What are the lines of the listing below, word for word, from the first down to the one that contains "Compound, Space group, Case, experiment, Theory, Remark, Result"?

══════════

Simulation summary

Compound, Space group, Case, experiment, Theory, Remark, Result
tetragonal Ir2RuZr, P4/mmm, -, -, PBEsol, -, density of states within about 0.2 eV of the Fermi level 1.030 states/eV per atom; mean Fermi velocity 4.363 10⁵ m/s; shear modulus (Hill average) 140.5 GPa; Young's modulus (Hill average) 361.8 GPa; elastic constant C11 392.8 GPa; elastic constant C12 228.0 GPa
trigonal MoW3S6Se2, P3m1, -, -, r2SCAN, -, calculated smallest direct gap 1.033 eV
triclinic PtHfSe4, P1, "33% unlike-species pairs, Cm ordering", -, TASK, -, calculated band gap 0.81 eV
monoclinic SnBa5S6, C2/m, -, -, r2SCAN, doubtful, hole mass (harmonic mean over directions) 1.707 m_e
orthorhombic Ag3FeF7, Cmmm, applied [100]–[001] shear of +5.4%, -, AM05, -, magnetic moment 0.37 μB per atom
tetragonal MnMoWV, P4_2/mmc, -0.5% uniaxial strain parallel to [001], -, r2SCAN, -, "density of states within about 0.2 eV of the Fermi level 0.367 states/eV per atom; energy relative to the unstrained cell 0.491 meV/atom; uniaxial stress, positive in tension -2.157 GPa"
TiNbSn2As2, P4mm, -, -, PBEsol+DMFT, -, largest lasting moment of a d shell in the paramagnet 0.100 μB; largest instantaneous moment of a d shell 1.746 μB; mass enhancement of the quasiparticles 1.111
orthorhombic AlNiAuMn, Pmmm, keeping the MnRhNiAl lattice, -, PBEsol+DMFT, -, largest lasting moment of a d shell in the paramagnet 3.358 μB; largest instantaneous moment of a d shell 3.528 μB
Ca3Au2Zn2Sb4, P-3m1, -1.2% biaxial strain in the (0001) plane, -, HSE06, -, density of states within about 0.4 eV of the Fermi level 0.103 states/eV per atom
BaSrLuFeO6, F-43m, -, -, PBEsol, -, calculated band gap 0.21 eV
orthorhombic C2Cl4N3P, Cmcm, (001) plane strained biaxially by +1%, -, rev-vdW-DF2, -, "hole mass (harmonic mean over directions) 1.780 m_e; energy relative to the unstrained cell 0.385 meV/atom; mean in-plane stress, positive in tension 0.331 GPa"
tetragonal Sn3Co2, P-4c2, (001) plane strained biaxially by +1%, -, PBEsol, -, lattice constant a 6.089 Å; lattice constant c 9.543 Å; density 8.898 g/cm³; mean distance to the nearest neighbour 2.533 Å; shortest distance from Co to its first shell of neighbours 2.526 Å; longest distance from Co to its first shell of neighbours 2.712 Å
LaY4AlO9, Cm, -, -, HSE06, -, calculated smallest direct gap 5.215 eV
tetragonal MoTi2Zr, P4/mmm, -, -, LDA, -, reflectance at 589 nm 60.24 %; refractive index at 589 nm 3.403; extinction coefficient at 589 nm 3.853; refractive index at 193 nm 0.882; extinction coefficient at 193 nm 2.238
tetragonal pentaniobium trisilicide (Nb5Si3), I4/mcm, "under biaxial strain of -3.6% in the (110) plane, other dimensions fixed", -, SOGGA, -, density of states within about 0.4 eV of the Fermi level 0.411 states/eV per atom
bcc iron, -, -, "ordered moment = 2.2 μB (for Fe, neutron scattering), magnetic anisotropy constant = 0.048 MJ/m³ (bcc, 300 K)", LDA, -, density of states within about 0.2 eV of the Fermi level 0.985 states/eV per atom; mean Fermi velocity 4.256 10⁵ m/s; spin polarisation near the Fermi level 36.56 %; largest spin moment on one atom 2.014 μB; magnetocrystalline anisotropy (positive for an easy axis) 0.000 meV/atom; magnetocrystalline anisotropy per volume (positive for an easy axis) 0.000 MJ/m³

══════════

_Task output_
Simulation summary

Compound, Space group, Case, experiment, Theory, Remark, Result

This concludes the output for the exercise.